Your task = Which lines in the entries below contain the string "experimentally"? Show each of them in full.

The input =
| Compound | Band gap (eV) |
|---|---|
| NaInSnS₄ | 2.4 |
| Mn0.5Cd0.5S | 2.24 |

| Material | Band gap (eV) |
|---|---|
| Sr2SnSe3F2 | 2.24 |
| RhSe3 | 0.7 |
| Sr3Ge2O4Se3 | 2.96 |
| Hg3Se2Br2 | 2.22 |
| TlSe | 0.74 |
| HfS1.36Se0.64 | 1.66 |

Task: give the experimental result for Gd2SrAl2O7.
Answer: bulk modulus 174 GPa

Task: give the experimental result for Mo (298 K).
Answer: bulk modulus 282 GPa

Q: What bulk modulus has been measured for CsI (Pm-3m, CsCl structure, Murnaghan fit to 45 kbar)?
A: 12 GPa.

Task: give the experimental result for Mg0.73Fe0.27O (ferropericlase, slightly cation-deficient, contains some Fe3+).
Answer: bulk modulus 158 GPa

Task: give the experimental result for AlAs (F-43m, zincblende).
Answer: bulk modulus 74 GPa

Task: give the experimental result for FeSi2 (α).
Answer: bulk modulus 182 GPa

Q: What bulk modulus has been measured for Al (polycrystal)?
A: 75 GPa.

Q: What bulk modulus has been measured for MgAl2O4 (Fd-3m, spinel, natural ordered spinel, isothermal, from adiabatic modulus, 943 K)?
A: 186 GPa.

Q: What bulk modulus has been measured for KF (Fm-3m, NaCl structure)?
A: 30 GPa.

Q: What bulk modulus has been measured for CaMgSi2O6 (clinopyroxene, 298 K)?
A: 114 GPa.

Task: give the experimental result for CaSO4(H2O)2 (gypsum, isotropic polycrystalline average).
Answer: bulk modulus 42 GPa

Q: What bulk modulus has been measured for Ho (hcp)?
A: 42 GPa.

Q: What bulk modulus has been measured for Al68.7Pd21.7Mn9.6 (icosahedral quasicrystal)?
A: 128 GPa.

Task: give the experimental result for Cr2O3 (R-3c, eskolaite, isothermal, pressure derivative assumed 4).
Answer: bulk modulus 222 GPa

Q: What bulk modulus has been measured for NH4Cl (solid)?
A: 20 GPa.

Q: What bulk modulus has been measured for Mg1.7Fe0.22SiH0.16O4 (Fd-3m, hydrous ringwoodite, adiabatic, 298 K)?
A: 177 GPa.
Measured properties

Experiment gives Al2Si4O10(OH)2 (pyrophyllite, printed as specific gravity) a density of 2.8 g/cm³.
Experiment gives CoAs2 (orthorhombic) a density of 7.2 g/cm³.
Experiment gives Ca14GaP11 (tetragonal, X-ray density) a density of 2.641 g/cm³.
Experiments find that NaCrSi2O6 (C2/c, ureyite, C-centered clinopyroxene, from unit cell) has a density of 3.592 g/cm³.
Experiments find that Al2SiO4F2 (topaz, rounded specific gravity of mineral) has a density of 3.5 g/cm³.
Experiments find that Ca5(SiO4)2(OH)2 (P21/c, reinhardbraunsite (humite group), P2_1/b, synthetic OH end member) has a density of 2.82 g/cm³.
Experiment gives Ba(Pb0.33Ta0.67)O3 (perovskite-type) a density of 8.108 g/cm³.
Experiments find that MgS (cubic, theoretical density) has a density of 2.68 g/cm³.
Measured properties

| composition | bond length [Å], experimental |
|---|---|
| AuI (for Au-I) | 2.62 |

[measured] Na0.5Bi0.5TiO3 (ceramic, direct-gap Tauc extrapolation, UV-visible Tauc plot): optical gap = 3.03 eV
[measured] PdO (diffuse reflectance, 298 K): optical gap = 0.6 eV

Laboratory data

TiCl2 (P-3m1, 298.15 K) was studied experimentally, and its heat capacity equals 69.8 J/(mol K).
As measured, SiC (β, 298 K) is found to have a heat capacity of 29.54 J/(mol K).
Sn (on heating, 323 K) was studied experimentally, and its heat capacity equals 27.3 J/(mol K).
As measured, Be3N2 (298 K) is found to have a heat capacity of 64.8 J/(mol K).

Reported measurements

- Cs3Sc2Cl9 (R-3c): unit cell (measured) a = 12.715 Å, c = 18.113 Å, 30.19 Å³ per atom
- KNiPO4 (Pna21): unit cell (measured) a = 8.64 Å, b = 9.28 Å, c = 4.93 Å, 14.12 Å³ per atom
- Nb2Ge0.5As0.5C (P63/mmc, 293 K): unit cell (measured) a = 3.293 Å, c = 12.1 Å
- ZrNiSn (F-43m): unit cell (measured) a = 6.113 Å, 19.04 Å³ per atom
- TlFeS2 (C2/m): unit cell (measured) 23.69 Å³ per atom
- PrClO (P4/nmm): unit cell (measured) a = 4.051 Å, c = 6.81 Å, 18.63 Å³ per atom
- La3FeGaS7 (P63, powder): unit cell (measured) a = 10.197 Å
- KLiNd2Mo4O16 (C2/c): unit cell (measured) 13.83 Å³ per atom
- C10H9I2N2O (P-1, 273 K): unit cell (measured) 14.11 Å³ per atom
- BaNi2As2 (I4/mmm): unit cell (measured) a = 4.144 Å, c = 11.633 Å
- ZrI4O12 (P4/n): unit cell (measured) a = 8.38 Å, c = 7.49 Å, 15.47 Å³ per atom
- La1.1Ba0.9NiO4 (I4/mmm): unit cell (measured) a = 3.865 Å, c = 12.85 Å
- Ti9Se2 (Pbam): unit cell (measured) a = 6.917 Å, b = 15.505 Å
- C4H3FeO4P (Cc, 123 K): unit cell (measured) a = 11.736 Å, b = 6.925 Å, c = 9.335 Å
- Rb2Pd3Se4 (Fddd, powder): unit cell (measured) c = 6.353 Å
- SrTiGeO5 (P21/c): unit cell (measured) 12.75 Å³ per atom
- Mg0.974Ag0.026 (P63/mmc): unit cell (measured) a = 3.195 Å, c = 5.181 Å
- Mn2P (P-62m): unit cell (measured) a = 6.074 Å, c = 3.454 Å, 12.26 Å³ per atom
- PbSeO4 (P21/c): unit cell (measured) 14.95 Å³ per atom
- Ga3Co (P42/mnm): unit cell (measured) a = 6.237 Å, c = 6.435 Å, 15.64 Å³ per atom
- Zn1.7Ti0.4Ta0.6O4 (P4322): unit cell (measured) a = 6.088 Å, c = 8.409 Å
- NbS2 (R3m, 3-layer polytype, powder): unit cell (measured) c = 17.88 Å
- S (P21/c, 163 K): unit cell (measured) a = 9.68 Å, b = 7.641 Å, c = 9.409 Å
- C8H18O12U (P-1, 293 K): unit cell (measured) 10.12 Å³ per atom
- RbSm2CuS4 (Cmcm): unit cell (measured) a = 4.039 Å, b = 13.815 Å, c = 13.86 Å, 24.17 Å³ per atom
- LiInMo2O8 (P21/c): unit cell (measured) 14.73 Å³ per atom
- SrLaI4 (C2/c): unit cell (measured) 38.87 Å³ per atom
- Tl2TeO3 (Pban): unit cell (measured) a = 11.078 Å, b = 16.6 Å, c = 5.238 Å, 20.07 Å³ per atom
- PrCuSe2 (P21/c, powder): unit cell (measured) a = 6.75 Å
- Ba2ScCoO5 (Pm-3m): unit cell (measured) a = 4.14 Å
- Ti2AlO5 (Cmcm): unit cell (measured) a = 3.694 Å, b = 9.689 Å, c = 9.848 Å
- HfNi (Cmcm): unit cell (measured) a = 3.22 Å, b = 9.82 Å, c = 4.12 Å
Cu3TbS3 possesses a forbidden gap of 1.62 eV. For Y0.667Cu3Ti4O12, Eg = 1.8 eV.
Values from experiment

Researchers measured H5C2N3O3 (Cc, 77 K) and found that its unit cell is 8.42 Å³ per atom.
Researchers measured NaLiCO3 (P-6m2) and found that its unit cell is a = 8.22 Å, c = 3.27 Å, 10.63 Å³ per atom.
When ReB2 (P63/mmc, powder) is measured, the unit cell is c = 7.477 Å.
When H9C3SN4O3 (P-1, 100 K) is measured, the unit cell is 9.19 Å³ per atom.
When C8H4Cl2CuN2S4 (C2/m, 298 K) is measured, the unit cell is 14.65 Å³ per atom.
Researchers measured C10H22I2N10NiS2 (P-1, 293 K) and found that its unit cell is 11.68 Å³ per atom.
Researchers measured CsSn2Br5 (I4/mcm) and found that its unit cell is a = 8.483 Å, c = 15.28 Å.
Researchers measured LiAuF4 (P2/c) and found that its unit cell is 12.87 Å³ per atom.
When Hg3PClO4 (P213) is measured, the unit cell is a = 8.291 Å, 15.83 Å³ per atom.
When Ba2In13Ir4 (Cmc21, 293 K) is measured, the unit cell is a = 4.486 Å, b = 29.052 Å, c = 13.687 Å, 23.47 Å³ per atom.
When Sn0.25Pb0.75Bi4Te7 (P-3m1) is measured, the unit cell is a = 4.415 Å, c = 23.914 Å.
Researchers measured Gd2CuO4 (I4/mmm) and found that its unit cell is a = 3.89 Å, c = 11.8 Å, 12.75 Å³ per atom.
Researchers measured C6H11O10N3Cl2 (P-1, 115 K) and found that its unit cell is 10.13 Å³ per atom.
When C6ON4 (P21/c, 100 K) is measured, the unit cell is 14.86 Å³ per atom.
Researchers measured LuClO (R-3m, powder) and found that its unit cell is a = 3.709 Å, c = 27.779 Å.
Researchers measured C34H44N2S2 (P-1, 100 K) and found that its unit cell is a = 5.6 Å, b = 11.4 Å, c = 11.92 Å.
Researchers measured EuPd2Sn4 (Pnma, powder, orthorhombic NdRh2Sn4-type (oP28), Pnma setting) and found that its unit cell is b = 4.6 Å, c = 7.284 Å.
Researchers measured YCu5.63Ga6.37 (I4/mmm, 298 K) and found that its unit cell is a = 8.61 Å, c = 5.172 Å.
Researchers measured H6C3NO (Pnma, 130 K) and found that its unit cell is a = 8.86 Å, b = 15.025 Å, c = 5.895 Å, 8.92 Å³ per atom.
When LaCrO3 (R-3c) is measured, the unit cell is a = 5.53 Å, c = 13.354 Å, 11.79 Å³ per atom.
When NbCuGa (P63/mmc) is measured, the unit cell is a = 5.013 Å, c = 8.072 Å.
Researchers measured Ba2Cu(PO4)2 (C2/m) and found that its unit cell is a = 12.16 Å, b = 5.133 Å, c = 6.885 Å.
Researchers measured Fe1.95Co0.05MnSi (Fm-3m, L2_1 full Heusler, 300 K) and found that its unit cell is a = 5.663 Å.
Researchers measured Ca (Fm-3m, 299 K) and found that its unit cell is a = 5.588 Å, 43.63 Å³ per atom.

Expected answer =
TiCl2 (P-3m1, 298.15 K) was studied experimentally, and its heat capacity equals 69.8 J/(mol K).
Sn (on heating, 323 K) was studied experimentally, and its heat capacity equals 27.3 J/(mol K).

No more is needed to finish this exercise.